Exclusive : Inside the KCR-Stalin meeting

“On 23rd and 24th of May, after the results come out, do not say a word. Kindly wait till I come back to you.”

This was the request made by K Chandrasekhar Rao to MK Stalin during the five-minute long one-on-one the Telangana chief minister and the DMK president had with each other. During the rest of the 65 minutes of KCR’s meeting at Stalin’s residence in Chennai, the two leaders were joined by senior DMK leaders, TR Baalu and Durai Murugan and TRS MPs, B Vinod Kumar and J Santhosh. 

What exactly transpired during the much-hyped meeting that was seen an attempt by KCR to wean Stalin away from the Congress? 

Filter Kaapi has learnt that both KCR and Stalin agreed that no party will get a clear majority in the next Lok Sabha and that in terms of numbers, there won’t be much to separate between the NDA and the UPA. Stalin urged KCR to support Congress, arguing that another term for the BJP is not in anyone’s interest. 

But while KCR reportedly did not object to the proposal, he was on a larger point through out the meeting.

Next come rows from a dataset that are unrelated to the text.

Relaxed structures: HfTaS2Se2

In HfTaS2Se2, one Se atom in 8 was replaced by Cl, Te or I. All runs used one cell of 24 atoms, in which the atoms and the lattice relaxed.

HfTaS2Se2 (P-3m1), relaxed in r2SCAN+D3(BJ):
{"group": "P-3m1", "cell": {"a": 3.557, "c": 12.148}, "sites": [["Hf", "1a", 0, 0, 0], ["S", "2d", "1/3", "2/3", 0.1211], ["Se", "2d", "1/3", "2/3", 0.6318], ["Ta", "1b", 0, 0, 0.5]]}

HfTaS2Se2 (P-3m1), relaxed in HSE06+D3(BJ):
{"group": "P-3m1", "cell": {"a": 3.501, "c": 11.692}, "sites": [["Hf", "1a", 0, 0, 0], ["S", "2d", "1/3", "2/3", 0.1274], ["Se", "2d", "1/3", "2/3", 0.6378], ["Ta", "1b", 0, 0, 0.5]]}

Cl substituting for Se in HfTaS2Se2 (P-3m1), 1 in 8, relaxed in r2SCAN+D3(BJ):
{"group": "P3m1", "cell": {"a": 7.14, "c": 12.179}, "sites": [["Cl", "1a", 0, 0, 0.3962], ["Hf", "1c", "2/3", "1/3", 0.0008], ["Hf", "3d", 0.1666, 0.3332, 0.9996], ["S", "1a", 0, 0, 0.8792], ["S", "1b", "1/3", "2/3", 0.12], ["S", "3d", 0.3324, 0.1662, 0.1201], ["S", "3d", 0.5005, 0.001, 0.88], ["Se", "1b", "1/3", "2/3", 0.6527], ["Se", "3d", 0.3291, 0.1646, 0.6212], ["Se", "3d", 0.5032, 0.0063, 0.362], ["Ta", "1c", "2/3", "1/3", 0.5043], ["Ta", "3d", 0.1945, 0.3889, 0.4994]]}

Cl substituting for Se in HfTaS2Se2 (P-3m1), 1 in 8, relaxed in rVV10:
{"group": "P3m1", "cell": {"a": 7.224, "c": 12.192}, "sites": [["Cl", "1a", 0, 0, 0.394], ["Hf", "1c", "2/3", "1/3", 0.0007], ["Hf", "3d", 0.1666, 0.3331, 0.9996], ["S", "1a", 0, 0, 0.8777], ["S", "1b", "1/3", "2/3", 0.1214], ["S", "3d", 0.3324, 0.1662, 0.1215], ["S", "3d", 0.5006, 0.0011, 0.8785], ["Se", "1b", "1/3", "2/3", 0.6554], ["Se", "3d", 0.3284, 0.1642, 0.624], ["Se", "3d", 0.5032, 0.0065, 0.3592], ["Ta", "1c", "2/3", "1/3", 0.5052], ["Ta", "3d", 0.1943, 0.3887, 0.4991]]}

Cl substituting for Se in HfTaS2Se2 (P-3m1), 1 in 8, relaxed in HSE06+D3(BJ):
{"group": "P3m1", "cell": {"a": 7.042, "c": 11.733}, "sites": [["Cl", "1a", 0, 0, 0.3931], ["Hf", "1c", "2/3", "1/3", 0.0012], ["Hf", "3d", 0.1666, 0.3332, 0.999], ["S", "1a", 0, 0, 0.8728], ["S", "1b", "1/3", "2/3", 0.1254], ["S", "3d", 0.3316, 0.1658, 0.1257], ["S", "3d", 0.5009, 0.0018, 0.8741], ["Se", "1b", "1/3", "2/3", 0.6573], ["Se", "3d", 0.3293, 0.1646, 0.6274], ["Se", "3d", 0.5029, 0.0059, 0.3565], ["Ta", "1c", "2/3", "1/3", 0.5032], ["Ta", "3d", 0.193, 0.386, 0.4996]]}

Te substituting for Se in HfTaS2Se2 (P-3m1), 1 in 8, relaxed in r2SCAN+D3(BJ):
{"group": "P3m1", "cell": {"a": 7.139, "c": 12.259}, "sites": [["Hf", "1c", "2/3", "1/3", 0.9967], ["Hf", "3d", 0.1667, 0.3335, 0.9977], ["S", "1a", 0, 0, 0.8784], ["S", "1b", "1/3", "2/3", 0.1179], ["S", "3d", 0.0005, 0.5003, 0.8778], ["S", "3d", 0.3343, 0.1671, 0.117], ["Se", "1b", "1/3", "2/3", 0.6372], ["Se", "3d", 0.3322, 0.1661, 0.633], ["Se", "3d", 0.5009, 0.0017, 0.3734], ["Ta", "1c", "2/3", "1/3", 0.505], ["Ta", "3d", 0.1705, 0.3411, 0.5044], ["Te", "1a", 0, 0, 0.3548]]}

Te substituting for Se in HfTaS2Se2 (P-3m1), 1 in 8, relaxed in rVV10:
{"group": "P3m1", "cell": {"a": 7.223, "c": 12.274}, "sites": [["Hf", "1c", "2/3", "1/3", 0.9967], ["Hf", "3d", 0.1668, 0.3335, 0.9979], ["S", "1a", 0, 0, 0.8771], ["S", "1b", "1/3", "2/3", 0.1196], ["S", "3d", 0.0006, 0.5003, 0.8764], ["S", "3d", 0.3345, 0.1672, 0.1185], ["Se", "1b", "1/3", "2/3", 0.6402], ["Se", "3d", 0.3319, 0.166, 0.6355], ["Se", "3d", 0.5009, 0.0018, 0.3704], ["Ta", "1c", "2/3", "1/3", 0.505], ["Ta", "3d", 0.1711, 0.3422, 0.5043], ["Te", "1a", 0, 0, 0.3524]]}

Te substituting for Se in HfTaS2Se2 (P-3m1), 1 in 8, relaxed in HSE06+D3(BJ):
{"group": "P3m1", "cell": {"a": 7.025, "c": 11.8}, "sites": [["Hf", "1c", "2/3", "1/3", 0.9969], ["Hf", "3d", 0.1668, 0.3336, 0.9982], ["S", "1a", 0, 0, 0.8728], ["S", "1b", "1/3", "2/3", 0.1247], ["S", "3d", 0.0006, 0.5003, 0.872], ["S", "3d", 0.3346, 0.1673, 0.1236], ["Se", "1b", "1/3", "2/3", 0.6427], ["Se", "3d", 0.3327, 0.1663, 0.6387], ["Se", "3d", 0.5007, 0.0015, 0.3667], ["Ta", "1c", "2/3", "1/3", 0.5041], ["Ta", "3d", 0.1703, 0.3406, 0.5041], ["Te", "1a", 0, 0, 0.3489]]}

I substituting for Se in HfTaS2Se2 (P-3m1), 1 in 8, relaxed in r2SCAN+D3(BJ):
{"group": "P3m1", "cell": {"a": 7.202, "c": 12.271}, "sites": [["Hf", "1c", "2/3", "1/3", 0.9989], ["Hf", "3d", 0.1667, 0.3334, 0.9986], ["I", "1a", 0, 0, 0.3721], ["S", "1a", 0, 0, 0.8804], ["S", "1b", "1/3", "2/3", 0.1175], ["S", "3d", 0.3333, 0.1666, 0.1168], ["S", "3d", 0.5003, 0.0006, 0.8808], ["Se", "1b", "1/3", "2/3", 0.6576], ["Se", "3d", 0.3278, 0.1639, 0.6213], ["Se", "3d", 0.5035, 0.0069, 0.3674], ["Ta", "1c", "2/3", "1/3", 0.5097], ["Ta", "3d", 0.1974, 0.3947, 0.5029]]}

I substituting for Se in HfTaS2Se2 (P-3m1), 1 in 8, relaxed in rVV10:
{"group": "P3m1", "cell": {"a": 7.286, "c": 12.282}, "sites": [["Hf", "1c", "2/3", "1/3", 0.9988], ["Hf", "3d", 0.1667, 0.3333, 0.9987], ["I", "1a", 0, 0, 0.3692], ["S", "1a", 0, 0, 0.879], ["S", "1b", "1/3", "2/3", 0.1191], ["S", "3d", 0.3335, 0.1667, 0.1183], ["S", "3d", 0.5003, 0.0006, 0.8793], ["Se", "1b", "1/3", "2/3", 0.6602], ["Se", "3d", 0.3271, 0.1635, 0.6241], ["Se", "3d", 0.5036, 0.0072, 0.3646], ["Ta", "1c", "2/3", "1/3", 0.5106], ["Ta", "3d", 0.1972, 0.3944, 0.5026]]}

I substituting for Se in HfTaS2Se2 (P-3m1), 1 in 8, relaxed in HSE06+D3(BJ):
{"group": "P3m1", "cell": {"a": 7.102, "c": 11.799}, "sites": [["Hf", "1c", "2/3", "1/3", 0.9994], ["Hf", "3d", 0.1667, 0.3334, 0.9985], ["I", "1a", 0, 0, 0.3692], ["S", "1a", 0, 0, 0.8743], ["S", "1b", "1/3", "2/3", 0.1236], ["S", "3d", 0.3331, 0.1665, 0.1229], ["S", "3d", 0.5006, 0.0012, 0.875], ["Se", "1b", "1/3", "2/3", 0.6623], ["Se", "3d", 0.328, 0.164, 0.6272], ["Se", "3d", 0.5032, 0.0065, 0.3611], ["Ta", "1c", "2/3", "1/3", 0.5079], ["Ta", "3d", 0.196, 0.3919, 0.503]]}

“Regional parties should be powerful. We should work as a group. The national parties cannot throw ministries like crumbs at us. That is how Delhi functions, we need to change that,” KCR said. 

Given that the DMK has shared power at the Centre, including managing significant portfolios like Telecom, Stalin did not have an issue with KCR’s point about the need for regional parties to assert themselves. But KCR had not finished yet.

“We should not look at just some ministries, regional parties should look to play a leadership role at the top,” said KCR. According to those in the know, KCR repeated the phrase “leadership role” more than once. This is being seen as an euphemism for the TRS’s desire for one of the top jobs in New Delhi for KCR (the grapevine in political circles talk of the post of deputy prime minister but the TRS has denied it). 

This narrative is in sync with the buzz in Hyderabad that KCR is looking at a prominent role for himself in New Delhi. One of KCR’s close allies recalled the UPA meeting in 2004 where the Congress leadership in a brusque manner stated that the ministries of Home, Defence, Finance and External Affairs are not on offer to any ally. 

“If a UPA 3 has to be formed, the Congress cannot display a 2004-like attitude,” the leader said. 

What KCR is impressing upon leaders like Stalin and Pinarayi Vijayan is that the non-Congress parties “should not jump and offer support immediately and instead wait for them to come begging”. He is also reported to have insisted that all regional parties, irrespective of whether they are in an alliance with the Congress now or not, should be part of a regional front that will then negotiate with the Congress as a bloc. 

What KCR is also banking on is that between the TRS, YSRCP, MIM, DMK and JD(S), there will be close to 70 MPs from south India. The Telangana CM wants to leverage the power of this bloc to negotiate a good deal. The impression gaining ground is that KCR’s political flights are as much to create a regional bloc as much to position himself as the leader of the south India group.  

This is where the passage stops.